So how can you run a VIN search or vehicle history on a motor vehicle in the United States? There are several different methods to do this, and each one of them has some pros and cons. You want to make sure that the type of search you’re doing matches the kind of records you need. For example, you may want to know about liens, salvage, back taxes, or stolen vehicles, and each one of these is going to be searched in a different way.

Legal Restrictions and Exemptions
First of all, be aware that some vehicle information is protected under federal law called the Driver’s Privacy Protection Act (DPPA), so some information you’re not going to get unless you run a certain type of search that bypasses the DPPA using an exemption that you can apply for. Depending upon if you’re looking to find out the history of the vehicle, the last owner’s name, things about liens, or things about salvage, there are a couple of ways to go about doing it, and we’ll look at both of them.

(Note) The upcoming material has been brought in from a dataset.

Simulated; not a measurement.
{"formula": "ZrMnC", "space_group": "P-62m", "property": "plasma frequency and Fermi velocity", "method": {"name": "r²SCAN", "program": "The DFT code and BoltzTraP2 26.3.1", "known_error": "In our tests on 28 metals, its plasma frequencies missed the measured ones by 13% in the median and were mostly too high, most of all in the magnets Fe and FeSn, at 1.7 and 2.6 times the measured."}, "notes": ["BoltzTraP2 interpolated the bands from 176 irreducible k-points. The sums over the Fermi surface are at 300 K, without spin–orbit coupling. The plasma frequency is Drude's, unscreened. All electrons are taken to have one mean free path λ, which isn't calculated. Correlations that make electrons heavier are left out.", "These are the figures of the magnetic order that is given, and can change much with that order.", "The remaining notes are on the crystal's structure and ground state.", "r²SCAN can give a metal moments that are too large, or that the real one lacks, and can choose the wrong order."], "structure": {"cell": {"a": 6.2, "c": 3.317}, "sites": [["Zr", "3f", 0.4095, 0, 0], ["Mn", "3g", 0.7597, 0, 0.5], ["C", "1a", 0, 0, 0], ["C", "2d", "1/3", "2/3", 0.5]], "relaxed_in": "r²SCAN", "starting_structure": "a guess, made by putting other elements into a known structure and scaling its cell"}, "values": {"plasma_frequency_eV": 2.56, "rms_fermi_velocity_1e5_m_per_s": 2.49, "resistivity_times_mean_free_path_1e-16_ohm_m2": 21.6, "lowest_plasma_frequency_eV": 1.84, "highest_plasma_frequency_eV": 3.59, "resistivity_times_mean_free_path_along_best_axis_1e-16_ohm_m2": 10.8, "resistivity_times_mean_free_path_along_worst_axis_1e-16_ohm_m2": 42.8, "spin_polarisation_of_current_percent": 4}, "ground_state": {"method": "r²SCAN", "program": "dft", "energy_above_hull_meV_per_atom": 427, "magnetic_order": "ferromagnetic"}, "notes_on_the_results": {"notes": ["The plasma frequency is 1.84 eV in the ab plane and 3.59 along c, with a root mean square of 2.56.", "The resistivity times λ is 42.8 × 10⁻¹⁶ Ω m² in the ab plane and 10.8 along c, with a harmonic mean of 21.6.", "The mean plasma frequency is 1.84 eV for the majority spin and 1.77 eV for the minority spin, which add in squares. In these sums the two spins have 0.41 and 0.09 states per eV and atom, with root-mean-square velocities of 1.98 and 4.06 × 10⁵ m/s. With one relaxation time, the current's spin polarisation is 4%, in favour of the majority spin."]}, "run_times": {"this_property": ["r²SCAN single point with band energies, 3 runs (9 atoms, 960 k-points, spin-polarised): from 14 s (bands at 80 k-points) to 27 s (bands at 320 k-points) on 16 vCPUs (AMD EPYC), summing to 57 s.", "BoltzTraP2, band interpolation and Boltzmann transport, 2 runs (9 atoms, 11 bands): 4 s (80 irreducible k-points) and 6 s (176 irreducible k-points) on 4 vCPUs (Intel Xeon).", "Together these used 16 vCPU-minutes."]}}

National Motor Vehicle Title Information System (NMVTIS)
First of all, there’s a federal database called the National Motor Vehicle Title Information System (NMVTIS). You can get a link to that from our website, where you can actually do a search directly through the NMVTIS through our website and get the results from that search. Those results come instantly when you perform that search; it’s online. You’ll get a printout of that vehicle history. It’ll have information about the last titled states, the dates, and the registration. Many times it’ll show where the vehicle was sold last if it was a retail transaction. It’ll, in many cases, have information about any claims against the vehicle like insurance claims or salvage prior repairs. It might even show things like lien holders. In some cases, you’re going to find recalls on the vehicle and repairs, which is important to know.

Limitations of NMVTIS
So NMVTIS (National Motor Vehicle Title Information System) is a good place to start. Now keep in mind that there are many online VIN checker, VIN report type services that might run some electronic search, but it might not be much more than just a Google search. You want to make sure that whatever search you’re doing uses the NMVTIS as the source because any other source of records is not going to necessarily have all the information you need. Now, remember that there’s some information that’s not allowed to be sent from the NMVTIS, like the name of the prior owner. In some states, liens aren’t even recorded on the NMVTIS, so if you want to know about liens, you have to run a different type of search, and we’ll look at that momentarily.

Checking for Liens
You’ll see that on the NMVTIS search report there will be a section that will say liens, and most of the time, it’ll say no liens. However, if you look at the bottom in the small print, it’ll tell you that liens aren’t always reported; it’s not 100%. So you could buy a vehicle and have an NMVTIS printout from the internet, from online, it’ll say no liens, and you can find out later that there’s a lien. So if you want to get 100%, now you’re going to use the DPPA driver’s request form.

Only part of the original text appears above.